The current lexing scheme allows descent into tokens with a different lexer.
REASONS FOR
===========
We do not handle other languages, notably VB, Perl, OCAML. And cannot
without significant work. Determining the language of a snippet is hard to
do, and if we do it wrong it would make the library less reliable/useful
for those languages it currently supports.
The keyword list for C-style languages is a union of the keywords from all
the languages I've tested with. It misidentifies as keywords some tokens,
e.g. "template", that are not keywords in many languages.
Some languages (java) have consistently observed naming conventions that
distinguish types, fields, locals, and constants. Those conflict with
common naming conventions in e.g. C++.
REASONS AGAINST
===============
(1) Bloats code. Due to lists of keywords and code for languages not used.

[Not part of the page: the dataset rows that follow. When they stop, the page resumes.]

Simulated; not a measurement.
{"formula": "PbCeAg2Br8", "space_group": "P-1", "property": "spin–orbit splittings at the band edges", "method": {"name": "r²SCAN with spin–orbit coupling", "program": "dft", "known_error": "In our tests on 11 semiconductors with no atom heavier than tellurium, r²SCAN's split-off energies were typically 5% under the measured ones (in Carrier and Wei, arXiv:cond-mat/0403409), while its gaps are usually too narrow, and its spin splittings have had only one test against measurement (Sakano et al., arXiv:1205.3005)."}, "notes": ["The bands, and so the gap, were made self-consistent with spin–orbit coupling, with no atom moved.", "The crystal has an inversion, which with time reversal keeps every level twofold, so no band's spins are split.", "Coordinates of k are in the reciprocal axes of the conventional cell.", "The remaining notes are on the crystal's structure and ground state.", "r²SCAN leaves the 4f electron of trivalent Ce at the Fermi level, which can make an insulator a metal. A partly filled 4f shell has several states in r²SCAN, and a calculation can end in one that is up to 0.1 eV per atom above the lowest.", "r²SCAN+rVV10 puts Cu's and Ag's filled d levels too high, so such a compound's gap is typically 1 to 2 eV too narrow, and can close."], "caution": "The crystal's structure or ground state is in some doubt; see the notes after the results.", "structure": {"cell": {"a": 6.784, "b": 6.829, "c": 8.808, "alpha": 108.51, "beta": 90.1, "gamma": 101.15}, "sites": [["Ag", "2i", 0.5022, 0.7064, 0.1911], ["Pb", "1a", 0, 0, 0], ["Ce", "1b", 0, 0, 0.5], ["Br", "2i", 0.0849, 0.7243, 0.1995], ["Br", "2i", 0.1294, 0.7658, 0.6741], ["Br", "2i", 0.3813, 0.2411, 0.5158], ["Br", "2i", 0.4154, 0.2592, 0.0883]], "relaxed_in": "r²SCAN+rVV10", "starting_structure": "a calculated one from the Alexandria database"}, "values": {"r²SCAN_gap_without_the_coupling_eV": 0.42, "r²SCAN_gap_with_the_coupling_eV": 0.34, "valence_top_at": "zone-boundary point k = (0.5, 0, −0.5)", "conduction_bottom_at": "zone-boundary point k = (0, 0.5, 0)", "valence_spin_splitting_meV": 0, "valence_spin_splitting_coefficient_α_eV_Å": 0, "conduction_spin_splitting_meV": 0, "conduction_spin_splitting_coefficient_α_eV_Å": 0}, "ground_state": {"method": "r²SCAN+rVV10", "program": "dft", "energy_above_hull_meV_per_atom": 43, "magnetic_order": "none"}, "notes_on_the_results": {"notes": ["Without the coupling, neither edge is a threefold level that lies clear of the other bands, so no split-off energy is given.", "The remaining notes are on the crystal's structure and ground state.", "Its Ce comes out tetravalent, with no moment, which is doubtful in a compound without N, O, F or Cl: in our tests Ce was trivalent in all 30 such compounds that had a gap and a measured structure, though most of their formulas ask for that. So the real crystal, if it exists, may have moments on Ce, and then a narrower gap or none, whatever the method's usual error."]}, "run_times": {"this_property": ["r²SCAN single point (12 atoms, 24 k-points): 17 s on 4 vCPUs (Intel Xeon).", "r²SCAN single point (12 atoms, 120 k-points): 18 s on 16 vCPUs (Intel Xeon).", "r²SCAN single point with band energies, 2 runs (12 atoms, 72 k-points): 10 s (bands at 39 k-points) and 23 s (bands at 196 k-points) on 16 vCPUs.", "r²SCAN+SOC single point with band energies (12 atoms, 48 k-points, with a search for the band edges over many further k-points): 39 s on 16 vCPUs (Intel Xeon).", "Together these used 25 vCPU-minutes."]}}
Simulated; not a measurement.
{"formula": "MgGa2S4", "space_group": "P-42m", "property": "orbital make-up of the electronic states", "method": {"name": "r²SCAN, with Löwdin's projections of the states", "program": "our DFT code", "known_error": "In our tests on 61 crystals, our DFT code and VASP agreed within 0.05 eV on a centre and 1 point on a share nine times in ten, but another choice of orbitals often changes a share by 10 to 60% of itself, and typically moves a centre by 0.1 eV, or by 0.3 for an early metal's d and 0.7 for a metal's p."}, "notes": ["Our DFT code projects the states on free atoms' orbitals, made orthogonal by Löwdin's method, and our own script averages over energy, so counts and shares are approximate.", "A shell's centre is the mean energy of the middle 80% of its filled states, over all its element's atoms, and its marks are the means around their 10% and 90% points. Its count includes its share of the bonds, so a formally empty shell has one too.", "Energies are from the valence-band top, and states are counted down to −17 eV. A shell may have gaps between its marks, so its centre is a mean and needn't be a level. Weight in a distant band can pull a mark far out, and the centre too.", "The shares of the highest filled and the lowest empty state are means over any states that are degenerate with them. Those within 0.3 eV can differ, since a flatter band nearby can outweigh that state.", "The rest of the states lies in shells that aren't named, such as most elements' outer s, or in no orbital, as between the atoms. Most metals' empty p shells aren't projected on, so their neighbours' counts and shares take in part of that weight.", "The remaining notes are on the crystal's structure and ground state.", "The gap in r²SCAN is typically 20 to 30% too narrow, by our tests."], "values": {"filled_shells": {"Ga 4s": {"electrons_per_atom": 1.0, "centre_eV": -7.31, "lower_mark_eV": -13.0, "upper_mark_eV": -4.5}, "Ga 4p": {"electrons_per_atom": 1.7, "centre_eV": null, "lower_mark_eV": null, "upper_mark_eV": -1.8}, "S 3p": {"electrons_per_atom": 4.8, "centre_eV": -2.12, "lower_mark_eV": -4.9, "upper_mark_eV": -0.4}}, "shares_within_0.3_eV_of_the_valence_band_top_percent": {"S 3p": 96, "Ga 4p": 1, "the rest": 3}, "shares_within_0.3_eV_of_the_conduction_band_bottom_percent": {"Ga 4s": 40, "S 3p": 23, "Ga 4p": 2, "the rest": 35}, "shares_of_the_highest_filled_state_percent": {"S 3p": 96, "Ga 4s": 1, "the rest": 3}, "shares_of_the_lowest_empty_state_percent": {"Ga 4s": 42, "S 3p": 20, "the rest": 38}}, "structure": {"cell": {"a": 5.199, "c": 5.698}, "sites": [["Mg", "1a", 0, 0, 0], ["Ga", "2f", 0.5, 0, 0.5], ["S", "4n", 0.264, 0.264, 0.2596]], "relaxed_in": "r²SCAN", "starting_structure": "a calculated one from the Alexandria database"}, "ground_state": {"method": "r²SCAN", "program": "our DFT code", "energy_above_hull_meV_per_atom": 23, "magnetic_order": "none"}, "notes_on_the_results": {"notes": ["Part of Ga 4p lies far down, among the s bands, which pull its lower mark down to −12.4 eV, and can pull its centre too, which comes out at −5.83 eV, so neither is given as a value.", "The remaining notes are on the crystal's structure and ground state.", "The crystal lies 23 meV per atom above another structure of this formula, one from the Materials Project in space group C2/c."]}, "run_times": {"this_property": ["Our DFT code, r²SCAN single point with density of states (7 atoms, 5×5×5 k-mesh, 1,210-point k-mesh for the density of states): 26 s on 4 vCPUs (AMD EPYC)."]}}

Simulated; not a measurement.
{"formula": "Sc2Pt3Ge2", "space_group": "Pbam", "property": "orbital make-up of the electronic states", "method": {"name": "r²SCAN, with Löwdin's projections of the states", "program": "our DFT code", "known_error": "In our tests on 61 crystals, our DFT code and VASP agreed within 0.05 eV on a centre and 1 point on a share nine times in ten, but another choice of orbitals often changes a share by 10 to 60% of itself, and typically moves a centre by 0.1 eV, or by 0.3 for an early metal's d and 0.7 for a metal's p."}, "notes": ["Our DFT code projects the states on free atoms' orbitals, made orthogonal by Löwdin's method, and our own script averages over energy, so counts and shares are approximate.", "A shell's centre is the mean energy of the middle 80% of its filled states, over all its element's atoms, and its marks are the means around their 10% and 90% points. Its count includes its share of the bonds, so a formally empty shell has one too.", "Energies are from the Fermi level, and states are counted down to −12 eV, or −17 for Sc 3d, Ge 4s and Ge 4p. A shell may have gaps between its marks, so its centre is a mean and needn't be a level. Weight in a distant band can pull a mark far out, and the centre too.", "Densities of states are of both spins, and are converged to about 5%, except beside narrow peaks and in dips. Those at the Fermi level are averaged over about 0.1 eV, so beside a steep edge they take in its tail.", "The rest of the states lies in shells that aren't named, such as most elements' outer s, or in no orbital, as between the atoms. Most metals' empty p shells aren't projected on, so their neighbours' counts and shares take in part of that weight.", "The d shell of Sc is wide enough to take in part of the neighbours' states, so its weight in the filled states and at the Fermi level can be too high.", "These states are calculated without spin–orbit coupling, which would split Pt 5d."], "values": {"filled_shells": {"Sc 3d": {"electrons_per_atom": 1.9, "centre_eV": -2.63, "lower_mark_eV": -6.4, "upper_mark_eV": -0.5}, "Pt 5d": {"electrons_per_atom": 8.9, "centre_eV": -4.01, "lower_mark_eV": -5.9, "upper_mark_eV": -2.1}, "Ge 4s": {"electrons_per_atom": 1.4, "centre_eV": -9.81, "lower_mark_eV": -12.0, "upper_mark_eV": -3.6}, "Ge 4p": {"electrons_per_atom": 3.1, "centre_eV": -4.32, "lower_mark_eV": -7.4, "upper_mark_eV": -1.1}}, "states_at_the_fermi_level_per_eV_per_atom": 0.23, "mean_states_per_eV_per_atom_in_ranges_from_the_fermi_level": {"−1.5 to 0 eV": 0.4, "−0.3 to 0 eV": 0.21, "0 to 0.3 eV": 0.26, "0 to 1.5 eV": 0.55}, "shares_at_the_fermi_level_percent": {"Sc 3d": 39, "Pt 5d": 27, "Ge 4p": 23, "Ge 4s": 2, "the rest": 9}, "states_at_the_fermi_level_per_eV_per_atom_of_its_element": {"Sc 3d": 0.31, "Pt 5d": 0.14, "Ge 4s": 0.013, "Ge 4p": 0.18}}, "structure": {"cell": {"a": 6.473, "b": 8.902, "c": 4.078}, "sites": [["Sc", "4g", 0.1064, 0.3343, 0], ["Pt", "2a", 0, 0, 0], ["Pt", "4h", 0.1862, 0.5803, 0.5], ["Ge", "4h", 0.0763, 0.8456, 0.5]], "relaxed_in": "r²SCAN", "starting_structure": "a guess, made by putting other elements into another crystal's structure, and relaxing or resizing it with learned potentials"}, "ground_state": {"method": "r²SCAN", "program": "our DFT code", "energy_above_hull_meV_per_atom": 0, "magnetic_order": "none"}, "notes_on_the_results": {"notes": ["Within 1.5 eV of the Fermi level the density of states, per eV and atom and averaged over about 0.1 eV, is highest (1.10) at +1.05 eV. Within 1.5 eV of the Fermi level it is lowest (0.20) at −0.30 eV."]}, "run_times": {"this_property": ["Our DFT code, r²SCAN single point with density of states (14 atoms, 216 k-points, 1,280-point k-mesh for the density of states): 54 s on 16 vCPUs (AMD EPYC)."]}}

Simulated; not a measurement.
{"formula": "NbRhIrGa", "space_group": "I-4m2", "property": "Mössbauer parameters", "of": {"nucleus": "193Ir"}, "method": {"name": "r²SCAN", "program": "our DFT code", "known_error": "In our tests its isomer shifts missed 7 measured ones by 0.12 mm/s on average, of a range of 2.5, but none was in an alloy."}, "notes": ["The parameters are for atoms at rest. They are calculated with harder PAW data than usual. Velocities are for the γ ray of 73 keV. The splitting has the sign of eQVzz, for the ground level's tabulated quadrupole moment Q of +751 mb (Stone, IAEA, INDC(NDS)-0833, 2021).", "The isomer shift is against Ir metal, from the density at the nucleus by a straight line that is fitted to the measured shifts of 7 sites. So few sites make the known error itself unsure, and five of them are complex ions, which we calculated in salts of our own choice. We have compared this nucleus's splitting with measurement in only one oxide, where they agreed.", "Spin–orbit coupling is left out, which can move the gradients at and beside Ir. In our tests it moved some heavy elements' by next to nothing, and Bi's in Bi₂Se₃ by over half.", "In our repeats, our DFT code's and VASP's largest splittings of this nucleus differed by over a quarter in 8 of 34 crystals.", "The line was fitted to shifts from −2.26 to +0.26 mm/s, so one outside that range may be further off."], "values": {"sites": {"Ir": {"isomer_shift_mm_per_s": 0.28}}}, "structure": {"cell": {"a": 4.014, "c": 7.38}, "sites": [["Nb", "2a", 0, 0, 0], ["Rh", "2c", 0, 0.5, 0.25], ["Ir", "2d", 0, 0.5, 0.75], ["Ga", "2b", 0, 0, 0.5]], "relaxed_in": "r²SCAN", "starting_structure": "a calculated one from the Alexandria database"}, "ground_state": {"method": "r²SCAN", "program": "our DFT code", "energy_above_hull_meV_per_atom": 11, "magnetic_order": "none"}, "notes_on_the_results": {"notes": ["By Löwdin's projections, Ir's d orbitals hold 7.97 electrons, and dxy + dx²−y² − (dxz + dyz)/2 − dz² is −0.05, with z along the axis of Vzz. These counts move charge from anions to cations, so they compare only between sites with like neighbours, and to about 0.03 electron. A positive imbalance makes Vzz more positive, but uneven p orbitals, which aren't counted, often outweigh it."]}, "run_times": {"this_property": ["Our DFT code, r²SCAN single point with electric field gradients (4 atoms, 18,000 k-points, 800 eV cutoff): 2.0 min on 16 vCPUs (Intel Xeon).", "Our DFT code, r²SCAN single point with electric field gradients (4 atoms, 6,400 k-points, 800 eV cutoff): 91 s on 4 vCPUs (AMD EPYC).", "Our DFT code, r²SCAN single point (4 atoms, 3,456 k-points): 29 s on 4 vCPUs (AMD EPYC).", "Together these used 39 vCPU-minutes."]}}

Could be mitigated by some kind of inheritance of definitions, or by
splitting into files.
(2) Complexity of install. Mitigating (1) by splitting into multiple files
would make it harder to install. Currently there is only one file to deal
with.
(3) Complexity of use. Currently the API is very simple. Could mitigate
by falling back to the existing behavior if no lang specified.
GOAL
====
Provide optional language tagging without bloating code. Preference is
given to simplicity of use, so we will retain the one file to install property.
DESIGN
======
The current scheme is complicated by the fact that we highlight around
tags, so that if the source includes links around class names, those are
preserved in the prettified output.
Instead of preserving those in stream as first-class tokens, we will
extract those out, keeping their position in the original stream so they
can be reinserted later.
This will let us eliminate the current state machines which take a lot of
code, in favor of regular expressions.
We can inherit keyword lists by using one keyword list as the prototype of
another.
|